Pity is something we wallow in, and it inhibits us from moving forward. Pity is something we seek from others. There is nothing honorable about pity. We are told to pick up our crosses and carry them. We are called to Imitate the examples of Christ and Paul (1 Cor). Neither of them ever asked for pity. No! They boasted of their crosses, were, in fact, defined by their crosses and the way they carried them. They embraced the sorrows, pains, horrors, and bitterness of the crosses they carried. They did the Father's will.
And while Jesus suffered these bitter torments, he refused tow allow in pity. He stopped the women from crying about his plight, instead pointing out the sorrows they would soon face. He never said “poor me” or “I'm innocent and wrongly accused.” He never said anything that would sway people to thinking of Him in any manner other than what was presented. He never asked for retribution or asked people to come to His aid – verbal or otherwise.
But neither was too proud to accept aid either. Jesus accepted it from Simon and Veronica. He allowed others to help him as well, less directly. I am sure at least once, someone had to help Him up when he fell beneath the weight of the cross, weakened as he was by his agony in the garden, the flogging, and the crown of thorns. He was also aided by a knowledge that what He did, what He suffered, was for a purpose. As He walked that road to calvary, he was strengthened by those who were near: His Mother, John, the others who, time and time again have meditated upon his suffering. He was strengthened, even knowing that far worse than carrying the cross was coming, by the knowledge that he was doing His Father's will, that he was offering us the chance to enter Paradise with Him, His Father, and the Holy Spirit. He accepted help so that He could not only embrace and carry the cross but so that he could be crucified upon it.

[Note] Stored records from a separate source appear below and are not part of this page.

First-principles data

Within PBEsol, tetragonal MoGeSi (I4mm, no. 107) is found to have a lattice constant a of 3.242 Å, a c-axis lattice parameter of 8.002 Å, a theoretical density of 7.767 g/cc, a mean nearest-neighbour (NN) spacing of 2.615 Å and a separation of the closest pair of atoms of 2.613 Å.
orthorhombic PtNiGe₂ (Pmn2₁, no. 31) was studied in PBE, where its lattice constant a equals 3.643 Å, its b equals 5.583 Å, its c-axis lattice parameter equals 6.051 Å, its theoretical density equals 10.77 g/cc, its mean nearest-neighbour (NN) spacing equals 2.448 Å and its separation of the closest pair of atoms equals 2.436 Å.
trigonal CdHg₂S₃ (P3m1, no. 156) was studied in PBE, where its lattice constant a equals 4.230 Å, its c-axis lattice parameter equals 10.35 Å, its theoretical density equals 6.316 g/cc, its mean nearest-neighbour (NN) spacing equals 2.586 Å and its separation of the closest pair of atoms equals 2.577 Å.
hexagonal MgAl₃B₈ (P6/mmm, no. 191) was studied in PBE, where its lattice constant a equals 3.026 Å and its c-axis lattice parameter equals 13.30 Å.
Within PBEsol, a sodium substitutional on magnesium in cubic Mg₂OsH₆ (Fm-3m, no. 225) (1 of 8 replaced) is found to have a lattice constant a of 6.671 Å, an average of the 12 shortest interatomic distances from the doping site of 2.380 Å and a ΔV/V (per-atom volumes) of 2.663 %.
Within PBE, an indium substitutional on silicon (site 1 of 2) in tetragonal LuSi₂NbO₈ (I-4m2, no. 119) (1 of 8 replaced) is found to have a lattice constant a of 6.684 Å, a c-axis lattice parameter of 6.124 Å, an average of the 4 shortest interatomic distances from the doping site of 2.001 Å and a ΔV/V (per-atom volumes) of 3.332 %.
monoclinic SnZrS₄ (P2/m, no. 10) was studied in PBE+D3(BJ), where its lattice constant a equals 5.763 Å, its b equals 3.640 Å, its c-axis lattice parameter equals 6.395 Å, its theoretical density equals 4.189 g/cc, its mean nearest-neighbour (NN) spacing equals 2.555 Å and its average distance from Sn to its 6 nearest neighbors equals 2.584 Å.
Within PBE, trigonal SnGe₂Se₂Te (P3m1, no. 156) is found to have a lattice constant a of 4.147 Å and a c-axis lattice parameter of 10.72 Å.
laffittite (AgHgAsS₃) was studied in r²SCAN, where its lattice constant a equals 6.698 Å, its b equals 11.34 Å, its c-axis lattice parameter equals 7.845 Å, its theoretical density equals 5.849 g/cc, its mean nearest-neighbour (NN) spacing equals 2.343 Å and its angle between the a and c axes of the conventional cell equals 114.0 °. When it is measured, a = 6.643, c = 7.732 Å (X-ray diffraction, on the paper's own axes) and the density is 6.11 g/cm³ (laffittite).
triclinic Ga₇P₄As₂Sb (P1, no. 1) was studied in PBEsol, where its lattice constant a equals 3.957 Å, its b equals 6.844 Å and its c-axis lattice parameter equals 11.87 Å.
Within PBE+D3(BJ), trigonal Ga₈TeSe₇ (P3m1, no. 156) is found to have a lattice constant a of 3.818 Å and a c-axis lattice parameter of 32.03 Å.
In substituting for Sn (next to 1 Ge and 3 Si) in Sn2Ge3Si3 (P3m1) (12.5% In) was studied in r²SCAN, where its lattice constant a equals 4.084 Å, its c-axis lattice parameter equals 13.60 Å, its average of the 4 shortest interatomic distances from the doping site equals 2.554 Å and its ΔV/V (per-atom volumes) equals -0.352 %.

Paul tells us to do likewise. He tells us to imitate him: humbly accepting all the trials and tribulations – shipwrecking, imprisonment, stoning, hate, ridicule, slander, and eventually beheading – but boasting all the while in Christ. He talks of realizing our weaknesses, not boasting in perceived strength. He talks of embracing persecutions, not running from them or keeping oneself from them. Never does he indulge in pity or mock those that do not believe and suffer as he does. Never does he do anything that would decrease his suffering.
But nor is he so stupid as to think that he could do everything on his own. He pressed on, always seeking closer communion with Christ, never letting his guard drop. Yet he also delegated to others when he needs to (ex: Timothy). He knew he could not do everything on his own, and he accepted the aid of those God placed in his life. He accepted help and encouragement when it was offered. He realized that sometimes, the one offering aid is just as much in need of being needed as the thing needs to be done. Sometimes, someone else is best helped by helping, best grown by helping grow.
Aid and pity are not the same. Pity keeps us where we are. Pity is tempting others and joining others in the mud they've fallen into. It's setting up camp and staying still, lingering on something in the past or present. It breeds resentment, envy, and it strokes our pride. Aid helps pull us out of the mud and onward to the next thing God has in store for us, even if that next thing is even harder than the current, even if it requires more support and aid to get through, even if it costs us our very lives – literally or figuratively.